_Excerpt to read_
* * * * *
The physical and emotional centre of War and Peace, I always felt, is Natasha's dance, where she assumes her Russianness. Also the hunt scene, the connection to the land on which Russia is built. I find it interesting that similar scenes should occur in A Suitable Boy. There is a dance, only it's a tango; Lata throws off some of her Indianness to embrace modernity. Arguably she remains of a traditional mindset, but I think this scenes sees her come into her own, be in herself. The wolf hunt has none of Tolstoy's majesty; it's pathetic, but also significant in terms of the people's relationship to the land.

Seth's writing is simply lovely.
Mrs. Rupa Mehra was confirmed in her opinion that Meenakshi was extremely odd. To steel yourself against mangoes showed a degree of iciness that was almost inhuman.
It's funny and emotional. There's music and Shakespeare, love and death, shoe factories and Hindu festivals.
It's as if he didn't exist, thought Maan — as if he's in purdah. I've heard of him but I've never seen Him — like the women of the family. I suppose they exist as well. Or perhaps they don't. Perhaps all women are just a rumour.
* * * * *
_Work request_
Decide whether each of these statements agrees with the excerpt on A Suitable Boy. For each one, please answer yes or no and quote exactly the words that decide it.
(a) The dance in A Suitable Boy is a waltz.
(b) The wolf hunt has the same majesty as Tolstoy's.
(c) Mrs. Rupa Mehra considered Meenakshi to be very strange.

_Data segment_
* * * * *
13.82], [-8.34, 0.03, 13.82], [-10.84, 2.19, 13.82], [-10.81, 6.13, 13.82], [-10.59, 0.3, 14.21], [-9.03, 6.05, 14.95], [-6.65, 2.65, 15.09], [-9.44, 2.65, 15.33], [-6.24, 6.05, 15.48], [-7.8, 0.3, 16.22], [-11.13, 0.03, 16.6], [-11.11, 3.97, 16.6], [-8.02, 6.13, 16.6], [-8.05, 2.19, 16.6], [-7.77, 4.24, 16.99], [-6.27, 2.11, 17.73], [-9.42, 6.59, 17.87], [-6.62, 6.59, 18.11], [-9.06, 2.11, 18.26], [-10.56, 4.24, 19.0], [-8.31, 3.97, 19.38], [-8.34, 0.03, 19.38], [-10.84, 2.19, 19.38], [-10.81, 6.13, 19.38], [-10.59, 0.3, 19.76], [-9.03, 6.05, 20.5], [-6.67, 2.61, 20.63], [-9.45, 2.65, 20.86], [-6.24, 6.06, 21.02], [-7.79, 0.31, 21.71], [0.0, 0.12, 22.1], [-0.01, 3.97, 22.17], [-8.03, 6.12, 22.12], [-8.07, 2.2, 22.12], [-7.82, 4.23, 22.52], [-6.31, 2.1, 23.28], [-9.42, 6.72, 23.36], [-6.73, 6.54, 23.61], [-9.07, 2.0, 23.73], [-10.41, 4.26, 24.51], [-8.21, 4.05, 24.91], [-8.1, 7.83, 24.86], [-10.62, 2.17, 24.88], [-10.64, 6.16, 24.89], [-10.5, 0.3, 25.38], [-8.82, 5.99, 25.83], [-9.25, 2.71, 26.32], [-6.34, 4.07, 49.11], [-4.74, 2.08, 48.45], [-9.18, 2.1, 48.35], [-2.85, 4.05, 47.35], [-8.09, 4.06, 47.17], [-0.7, 2.08, 46.52], [-5.59, 2.09, 46.18], [-10.55, 4.04, 45.49], [-3.87, 4.04, 45.11], [-2.13, 2.07, 44.46], [-7.77, 4.03, 43.45], [-9.5, 2.04, 42.82], [-5.02, 2.08, 42.52], [-0.08, 4.06, 41.72], [-6.24, 4.05, 41.44], [-2.36, 2.06, 40.82], [-8.53, 2.06, 40.55], [-3.58, 4.05, 39.75], [-10.27, 4.07, 39.46], [-0.84, 2.07, 38.81], [-6.42, 4.04, 37.76], [-4.7, 2.1, 37.13], [-9.18, 2.06, 36.83], [-2.93, 4.03, 36.02], [-7.95, 4.02, 35.75], [-0.67, 2.08, 35.13], [-5.67, 2.08, 34.86], [-10.6, 4.04, 34.05], [-3.91, 4.0, 33.76], [-2.2, 2.06, 33.12], [-7.8, 4.12, 32.14], [-9.77, 2.46, 31.46], [-4.97, 2.09, 31.09], [-0.1, 4.17, 30.36], [-6.65, 4.19, 30.01], [-2.84, 2.17, 29.64], [-8.56, 2.31, 29.25], [-3.61, 4.23, 28.37], [-10.15, 3.83, 27.92], [-0.84, 2.16, 27.3], [-6.37, 0.13, 49.11], [-4.71, 6.02, 48.45], [-9.16, 6.04, 48.35], [-2.87, 0.11, 47.35], [-8.12, 0.12, 47.17], [-0.68, 6.02, 46.52], [-5.57, 6.03, 46.18], [-10.58, 0.1, 45.49], [-3.89, 0.1, 45.11], [-2.1, 6.01, 44.46], [-7.79, 0.09, 43.45], [-9.47, 5.98, 42.82], [-5.0, 6.02, 42.52], [-0.11, 0.12, 41.72], [-6.26, 0.11, 41.44], [-2.34, 6.0, 40.82], [-8.5, 6.0, 40.55], [-3.61, 0.11, 39.75], [-10.3, 0.13, 39.46], [-0.81, 6.01, 38.81], [-6.44, 0.1, 37.76], [-4.67, 6.04, 37.13], [-9.16, 6.0, 36.83], [-2.96, 0.09, 36.02], [-7.98, 0.08, 35.75], [-0.65, 6.02, 35.13], [-5.65, 6.02, 34.86], [-10.63, 0.1, 34.05], [-3.94, 0.06, 33.76], [-2.18, 6.0, 33.12], [-7.81, 0.25, 32.03], [-9.64, 6.38, 31.32], [-4.96, 6.17, 31.06], [-0.05, 0.22, 30.19], [-6.4, 0.19, 30.04], [-2.77, 6.2, 29.66], [-8.33, 6.07, 29.21], [-3.7, 0.23, 28.24], [-10.44, 0.17, 27.66], [-0.79, 6.24, 27.04]], "largest_force_eV_per_A": 0.066}, "notes_on_the_results": {"warnings": ["BiFeO₃'s bare levels, and so the dipole, are those of its partly filled plane, and may be far from a real surface's. So may the line-up, where the crystals hardly bond."]}, "run_times": ["structure search with the learned potential PET-MAD and D3 (220 atoms): 1,051 s on 16 vCPUs (AMD EPYC).", "r²SCAN+rVV10 potentials and edges of a bulk crystal in our DFT code, 2 runs (10 to 20 atoms): 6 to 40 s each on 16 vCPUs (AMD EPYC).", "HSE06 band edges of a bulk crystal in our DFT code, 2 runs (10 to 20 atoms): 18 to 28 s each on 16 vCPUs (AMD EPYC).", "r²SCAN+rVV10 relaxation of a slab in our DFT code, 7 runs (80 to 220 atoms): 72 to 3,855 s each on 16 vCPUs (AMD EPYC, Intel Xeon).", "r²SCAN+rVV10 single point of a slab in our DFT code, 3 runs (220 atoms): 390 to 568 s each on 60 vCPUs (AMD EPYC, Intel Xeon).", "r²SCAN+rVV10 single point of a slab in our DFT code, 4 runs (80 to 140 atoms): 38 to 240 s each on 16 vCPUs (AMD EPYC)."]}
film's own surface and buries free carbon only where a quantity says so, so it can miss the decomposition that ends a real window. It assumes that by-products never return, so that an uphill cycle can run, that a dose of Si or B limits itself, and that just one layer of a compound film can react in a cycle, and mixes freely. It also assumes that H and a co-reactant's own species don't crowd the precursor's, though in DFT's layers they do. Many windows rest on that, so a note gives rev-vdW-DF2's value with shared crowding where it differs. Each cycle has its own list of steps, whose choice can change a carbon-bearing precursor's growth hundreds of times, and decide whether there is any. A full layer can jam, since a step's products need their whole size in it, which can give a false lack of growth. Growth can be very sensitive to those sizes: making one residue 7% smaller cut one cycle's a hundredfold, and giving fragments that differ only in H their own sizes, in place of one, moved some onsets by over 200 K, in several functionals alike. Growth counts as the film's where it's near its composition, the precursor doesn't go on depositing with its residues, and no one foreign solid stays favoured, with over one atom a nm² of its foreign elements on the face, through all the doses (in unlimited growth, the precursor's). One usually is after some dose, so a real film may be impure. All four functionals put every checked deposition from a halide, a carbonyl or RuO4 too far uphill, by about half of its enthalpy's mean size, so a lack of growth, or etching, may be false even where they agree. This model missed our pass mark against published processes (70% of each outcome right, and temperatures within 50 K, better than guessing their median and 75% in order). So did an earlier version, whose cases guided its changes. It ran at its own doses, on flat faces, and is fitted to no case, but wasn't built blind to any. Growth counted, self-limited or not, at any temperature that the paper tried, unless one foreign solid stayed favoured. The figures are rev-vdW-DF2's. Its new cases are too few for a pass. Of 6 processes that grew the metal, it grew it in 3, but all of those are just old cases with one more dose. In 6 that grew an oxide or a nitride, it grew no metal, but nothing else either. For 7 precursors, its temperatures of decomposition were a mean 226 K from the published ones (43% of the absolute temperature; +162 K with its sign), or 123 K (24%; +37 K) if their carbon can become graphite, against 85 K for guessing their median. Many of the published ones are only upper bounds, and one is disputed. On the old cases, which are no test of the changes, it grew the metal in 19 of the 24 that did (RPBE in 4, and rev-vdW-DF2 in 1 if every adsorbate crowds every other), and wrongly in 3 of the 11 that didn't. It was off by 78 K (16%; +58 K) in 18 lowest reported temperatures of growth, against 47 K for guessing, and by 267 K (50%; +255 K) in 8 of decomposition, or 126 K (24%; +37 K) with graphite, against 86 K. Temperatures outside 50 to 650 °C count as those ends, and without graphite 9 of the 15 precursors didn't decompose below 650 °C. Most of the processes that grew the metal burn the ligands of Ru, Rh or Ir, and none confirms the model's growth from a chloride, or of a silicide or an aluminide."], "members": [{"member": "Ti(C6H6)2", "note": "None up to 923 K in RPBE. Perhaps lower in rev-vdW-DF2, r²SCAN+rVV10 and optB88-vdW. The precursor's carbon has no sink in the model's main runs, so any that stays shuts the face, and limits the growth by assumption. A lack of deposition by the precursor alone, or a window's upper end, is therefore no sign that it's stable. In the other limit, if its carbon can also become graphite with no barrier, which may be too easy, the precursor alone first goes on depositing at 375 °C in rev-vdW-DF2. Only bare C atoms and chains become graphite, so any other fragments can jam the face, and delay that by over 100 K.", "rev-vdW-DF2": 323.0, "r²SCAN+rVV10": 323.0, "optB88-vdW": 323.0}, {"member": "Ti(CH3)2Cp2", "note": "None up to 923 K in RPBE. Perhaps lower in rev-vdW-DF2 and r²SCAN+rVV10. The precursor's carbon has no sink in the model's main runs, so any that stays shuts the face, and limits the growth by assumption. A lack of deposition by the precursor alone, or a window's upper end, is therefore no sign that it's stable. In the other limit, if its carbon can also become graphite with no barrier, which may be too easy, the precursor alone first goes on depositing at 400 °C in rev-vdW-DF2. Only bare C atoms and chains become graphite, so any other fragments can jam the face, and delay that by over 100 K. Near or below the simulated amounts of C*, DFT's layers rebuild the face or react, so their saturation is unsure, and a real face may go on reacting.", "rev-vdW-DF2": 323.0, "r²SCAN+rVV10": 323.0, "optB88-vdW": 348.0}, {"member": "Ti(CH3)Cl3", "note": "None up to 923 K in RPBE. With shared crowding, 373 K. The precursor's carbon has no sink in the model's main runs, so any that stays shuts the face, and limits the growth by assumption. A lack of deposition by the precursor alone, or a window's upper end, is therefore no sign that it's stable. In the other limit, if its carbon can also become graphite with no barrier, which may be too easy, the precursor alone first goes on depositing at 125 °C in rev-vdW-DF2. Only bare C atoms and chains become graphite, so any other fragments can jam the face, and delay that by over 100 K. Near or below the simulated amounts of C*, DFT's layers rebuild the face or react, so their saturation is unsure, and a real face may go on reacting.", "rev-vdW-DF2": 423.0, "r²SCAN+rVV10": 448.0, "optB88-vdW": 423.0}, {"member": "Ti(CH3CH(CH3)O)4", "note": "None up to 923 K in RPBE. Perhaps lower in rev-vdW-DF2 and optB88-vdW. The precursor's carbon has no sink in the model's main runs, so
* * * * *
_Written response_
(a) No: "There is a dance, only it's a tango"
(b) No: "The wolf hunt has none of Tolstoy's majesty"
(c) Yes: "Mrs. Rupa Mehra was confirmed in her opinion that Meenakshi was extremely odd."